In the earliest days of the Web, it was exceedingly difficult for anyone to gain access to those databases. As technology developed, however, and it became easier to access databases, an increasing number of databases became available, both on the Internet and then later on intranets as well. Web server software was developed to make it easier to access databases for the Web.

There are a number of ways in which someone from an intranet can tap into corporate databases. An exceedingly popular one is called the Common Gateway Interface (CGI). CGI allows any executable to run and have its output sent back to the requesting client. Therefore, it allows intranet programmers to write programs and scripts that will allow people on an intranet to use their Web browsers to easily query databases by filling out forms on Web pages-and they will then send those results back in HTML form that the browsers can understand.

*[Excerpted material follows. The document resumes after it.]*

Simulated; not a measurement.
{"film": "amorphous In–Ga–Zn oxide (In:Ga:Zn = 1:2:1)", "defect": "an oxygen vacancy", "method": "Plane-wave PAW DFT in VASP 6.6.1, with the potentials In_d, Ga_d_GW, Zn, O and H, at 450 eV, in a periodic amorphous cell of about 72 metal atoms, made self-consistent at the one k-point (¼, ¼, ¼). Each run begins with a rough one in PBEsol, which in a charged cell gives a BRMIX warning, as it starts from neutral atoms. Every run is a single point at a structure that r²SCAN relaxed in our DFT code, in a cell that a learned potential had quenched. A defect's structure is a minimum from a search about one site. It needn't be the lowest there, nor its charge the stable one. The cell has one defect for about 100 O, and a uniform background cancels any charge. Its O are matched to the perfect film's by the least movement, which also names any vacant site, and a distance from the defect is from the nearest of that site and its H. r²SCAN and LAK are meta-GGAs, and HSE06 is a screened hybrid. A hyperfine coupling, as ESR or ENDOR sees it, is between the cell's one unpaired electron and a nucleus, with the atoms at rest, scalar relativity and no spin–orbit coupling. It has an isotropic (Fermi contact) part and a dipolar one, and its principal values include both. The core's polarisation is included for O, and left out for the metals. The nuclear g-factors are 5.586 for ¹H, −0.758 for ¹⁷O, 1.231 for ¹¹⁵In, 1.344 for ⁶⁹Ga and 0.350 for ⁶⁷Zn, from PySCF's table. An atom's spin is that within its own sphere, so the atoms' spins add up to less than one, and H's small sphere holds only about 37% of a neutral H atom's. The spread is the share of the atoms over which the spin lies, by the participation ratio of their spins' sizes. The pattern's standard deviation is that in field of all the ESR lines together, resolved splittings included, from the couplings of all the cell's In, Ga and H, taken as those isotopes, over all directions, at a g of 2 and in a much greater field. It isn't one line's width, and where one nucleus gives most of it, ESR would see separate lines. In, Ga and Zn count as bonded to O within 2.65, 2.35 and 2.5 Å, and to H within 2.45, 2.2 and 2.25, and H to O within 1.3.", "film's_making": "The film is modelled by 8 cubic, periodic and stoichiometric cells of 171 atoms, with no surface and no hydrogen of their own. A learned potential cooled each from a melt, at 10 K/ps from 1,900 to 700 K, at no pressure. r²SCAN relaxed the cells to zero pressure, though a cube keeps a shear stress of about 1 GPa, and aged them: it put a vacancy (neutral, and +2) or a proton at each O, or a hydride beside each metal atom, relaxed, undid that and relaxed again, and kept any form that was over 0.04 eV lower with no O–O or metal–metal bond. A wider search can still find lower ones. A sputtered or ALD film isn't made so, and its structure may differ.", "known_errors": "Such a form is almost never the stable one, and many sites have none. Of our first 600, 99% lay over the mean of the two neighbouring charges in HSE06, and a neutral H atom by 1.7 to 3.0 eV. In eight small radicals in r²SCAN, each element's largest principal values were on average within 3% of those of PySCF with all electrons. In another, whose spin lies in a p orbital of O, r²SCAN's isotropic part there was 50% too large, and HSE06's 4%. At a Zn with spin in its d shell, the core's term that is left out can exceed the isotropic coupling. In six defects' cells in r²SCAN, four k-points moved the largest isotropic coupling by at most 3%, though in three the gap closed, so a larger cell, which wasn't tried, might not hold the electron so. LAK's and HSE06's values are at r²SCAN's structure, and would differ at their own. No second code has repeated a film.", "lab_check": "Against the largest principal values at ten nuclei, of interstitial Zn in ZnSe, H in CaF₂, muonium in MgO and the radicals ZnH, GaO and InO, HSE06's median miss was 5%, with eight within 30%, which passes our bars of 15% and three quarters. r²SCAN's was 5%, and LAK's 6%. But the only Ga and In among them, in GaO and InO, were 46 and 68% too small in HSE06, 30 and 44% in r²SCAN, and 10 and 12% in LAK. We found no measured coupling of a vacancy, or in a film.", "series": "Hyperfine couplings: oxygen vacancies in amorphous In–Ga–Zn oxide (In:Ga:Zn = 1:2:1)", "cell": {"name": "cell 2, site 80", "atoms_with_no_defect": "In18 Ga36 Zn18 O99", "side_Å": 12.88, "film's_density_g/cm³": 5.66}, "charge": "+1", "metals_about_the_vacant_site_in_the_perfect_film": "InGa2", "atoms_within_4_Å_of_the_defect_or_described_below,_by_their_numbers_in_this_cell,_xyz_in_Å": "the vacant site: 0.00 0.00 0.00; In 1: 1.47 -0.85 0.37; O 73: -1.23 0.77 -1.32; Ga 42: -0.04 1.94 -0.56; Ga 39: -1.93 -0.63 -0.16; O 118: -1.28 -2.21 0.63; O 127: -2.22 0.33 1.42; O 117: 1.76 2.36 -0.19; O 103: 1.52 0.72 2.53; O 108: 1.25 -2.76 -0.55; O 137: -0.94 2.95 0.69; O 131: 2.98 -0.61 -1.13; O 109: -2.09 -1.56 -2.00; Ga 29: -0.39 -3.58 -0.26; O 166: -0.59 -1.47 3.34; O 154: 3.24 -1.03 1.52; Ga 40: -1.64 -0.24 -3.39; O 89: 0.04 3.43 -1.78; Zn 62: -2.36 -0.84 2.94; O 95: -3.81 -0.14 -0.67; In 13: -2.78 2.30 1.53; O 115: 2.34 1.43 -2.82; In 12: 2.96 -2.61 -1.79; Ga 31: 1.53 4.15 -0.86", "electrons": "one more than O²⁻, OH⁻, H⁻ and H₂ need", "energy_over_the_mean_of_the_two_neighbouring_charges'_forms_in_HSE06_in_dft,_which_is_positive_if_this_form_is_never_the_stable_one_eV": 0.73, "spin's_spread": {"r²SCAN": 0.028, "LAK": 0.028, "HSE06": 0.024}, "atom_with_the_most_spin_in_its_sphere": {"r²SCAN": "In 1", "LAK": "In 1", "HSE06": "In 1"}, "nuclei,_which_are_any_H_and_the_atoms_with_the_most_spin_or_contact_density": [{"nucleus": "¹¹⁵In of atom 1", "neighbours": "O at 2.12, 2.13 and 2.14 Å; nearest metal In at 3.14 Å", "from_the_defect_Å": 1.74, "in_the_perfect_film": "O at 2.06, 2.08, 2.09, 2.11 and 2.53 Å; nearest metal In at 3.05 Å", "moved_from_there_Å": 0.38, "spin_in_s,_p_and_d": {"r²SCAN": "0.185 0.098 -0.003", "LAK": "0.198 0.104 -0.007", "HSE06": "0.215 0.097 0.000"}, "isotropic_coupling_MHz": {"r²SCAN": 5814, "LAK": 6044, "HSE06": 6124}, "principal_values_MHz": {"r²SCAN": [5719, 5723, 5999], "LAK": [5942, 5946, 6243], "HSE06": [6023, 6028, 6321]}}, {"nucleus": "¹⁷O of atom 108", "neighbours_(and_how_many_O_each_metal_has)": "Ga at 1.85 Å (4 O), In at 2.12 Å (6 O), In at 2.13 Å (3 O)", "from_the_defect_Å": 3.08, "in_the_perfect_film": "Ga at 1.83 Å (4 O), In at 2.09 Å (5 O), In at 2.13 Å (6 O)", "moved_from_there_Å": 0.2, "spin_in_s,_p_and_d": {"r²SCAN": "0.004 0.051 0.000", "LAK": "0.004 0.052 0.000", "HSE06": "0.004 0.052 0.000"}, "isotropic_coupling_MHz": {"r²SCAN": -32.5, "LAK": -34.1, "HSE06": -33.4}, "principal_values_MHz": {"r²SCAN": [-22.1, -22.3, -53.2], "LAK": [-24.2, -24.5, -53.7], "HSE06": [-22.5, -22.8, -54.8]}}, {"nucleus": "¹⁷O of atom 103", "neighbours_(and_how_many_O_each_metal_has)": "Ga at 1.83 Å (5 O), In at 2.08 Å (5 O), In at 2.35 Å (5 O)", "from_the_defect_Å": 3.04, "in_the_perfect_film": "Ga at 1.85 Å (5 O), In at 2.06 Å (5 O), In at 2.26 Å (5 O)", "moved_from_there_Å": 0.07, "spin_in_s,_p_and_d": {"r²SCAN": "0.007 0.040 0.000", "LAK": "0.007 0.045 0.000", "HSE06": "0.007 0.037 0.000"}, "isotropic_coupling_MHz": {"r²SCAN": -63.4, "LAK": -65.8, "HSE06": -64.2}, "principal_values_MHz": {"r²SCAN": [-55.5, -55.8, -79.0], "LAK": [-57.6, -57.9, -81.8], "HSE06": [-56.6, -56.8, -79.1]}}, {"nucleus": "⁶⁹Ga of atom 42", "neighbours": "O at 1.83, 1.84, 1.89 and 1.92 Å; nearest metal Ga at 2.73 Å", "from_the_defect_Å": 2.02, "in_the_perfect_film": "O at 1.85, 1.89, 1.91, 1.93 and 2.09 Å; nearest metal Ga at 2.85 Å", "moved_from_there_Å": 0.18, "spin_in_s,_p_and_d": {"r²SCAN": "0.003 0.006 0.007", "LAK": "0.001 0.003 0.007", "HSE06": "0.003 0.007 0.007"}, "isotropic_coupling_MHz": {"r²SCAN": 60.4, "LAK": 28.4, "HSE06": 50.7}, "principal_values_MHz": {"r²SCAN": [51.9, 54.5, 75.0], "LAK": [20.0, 22.1, 43.2], "HSE06": [42.2, 44.6, 65.3]}}, {"nucleus": "⁶⁹Ga of atom 31", "neighbours": "O at 1.81, 1.85, 1.90 and 1.92 Å; nearest metal Ga at 2.73 Å", "from_the_defect_Å": 4.51, "in_the_perfect_film": "O at 1.81, 1.85, 1.87 and 1.90 Å; nearest metal Ga at 2.85 Å", "moved_from_there_Å": 0.08, "spin_in_s,_p_and_d": {"r²SCAN": "0.002 0.002 0.001", "LAK": "0.002 0.002 0.001", "HSE06": "0.002 0.002 0.001"}, "isotropic_coupling_MHz": {"r²SCAN": 46.2, "LAK": 41.3, "HSE06": 39.4}, "principal_values_MHz": {"r²SCAN": [44.5, 44.6, 49.4], "LAK": [39.5, 39.6, 45.0], "HSE06": [37.8, 38.0, 42.5]}}, {"nucleus": "¹¹⁵In of atom 12", "neighbours": "O at 2.10, 2.12, 2.16, 2.19, 2.20 and 2.23 Å; nearest metal Ga at 2.92 Å", "from_the_defect_Å": 4.33, "in_the_perfect_film": "O at 2.10, 2.13, 2.16, 2.16, 2.18 and 2.21 Å; nearest metal Ga at 2.88 Å", "moved_from_there_Å": 0.14, "spin_in_s,_p_and_d": {"r²SCAN": "0.002 -0.001 0.001", "LAK": "0.002 -0.001 0.001", "HSE06": "0.002 -0.001 0.001"}, "isotropic_coupling_MHz": {"r²SCAN": 58.3, "LAK": 44.6, "HSE06": 53.0}, "principal_values_MHz": {"r²SCAN": [57.9, 58.3, 58.8], "LAK": [44.1, 44.4, 45.2], "HSE06": [52.5, 53.0, 53.6]}}], "ESR_pattern's_standard_deviation_mT": {"whole": {"r²SCAN": 596.8, "LAK": 620.4, "HSE06": 628.6}, "without_the_nucleus_that_adds_most": {"r²SCAN": 10.8, "LAK": 7.6, "HSE06": 9.0}}, "run_times": ["r²SCAN single point with spin, and hyperfine couplings, in VASP (170 atoms): 2,522 s on 16 vCPUs (AMD EPYC).", "LAK single point with spin, and hyperfine couplings, in VASP (170 atoms): 2,427 s on 16 vCPUs (Intel Xeon).", "HSE06 single point with spin, and hyperfine couplings, in VASP (170 atoms): 4,451 s on 32 vCPUs (AMD EPYC)."]}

Essentially, CGI is an interface that delivers information from the server to your program and from your program back to the requesting client. It is not a programming language. The program does all the processing. CGI only gets data to the program. On an intranet, the data accessed is often from a database of some sort. You've no doubt used CGI many times without knowing it. On the Internet, for example, if you've filled out a form on a Web page in order to register to use a site, and then later received an e-mail notification with a password for you to use, you've probably used CGI. CGI most likely took the information you filled in the form, performed several actions on it (including putting the information in a database), automatically created a password, and then automatically sent you mail.

On your corporate intranet, if you have one, you may well have used CGI programs or scripts as well. If you've queried a corporate database from a Web page and gotten information from it, then there's a good chance that a CGI program or script is what did the work for you.

Intranet programmers can use a variety of technologies to make use of CGI. One of the simplest is to use what's called an interpreted language. An interpreted language, such as the popular Perl used on UNIX systems, is often favored because scripts written with them are easy to debug, modify, and maintain.

CGI can also be accessed with more sophisticated computer languages, such as C, C++, or Fortran. When a programmer writes a program in a language such as C to be accessed by CGI, the program must first be compiled. That means running it through a program called a compiler that can change the application into a machine-readable language that the computer can understand.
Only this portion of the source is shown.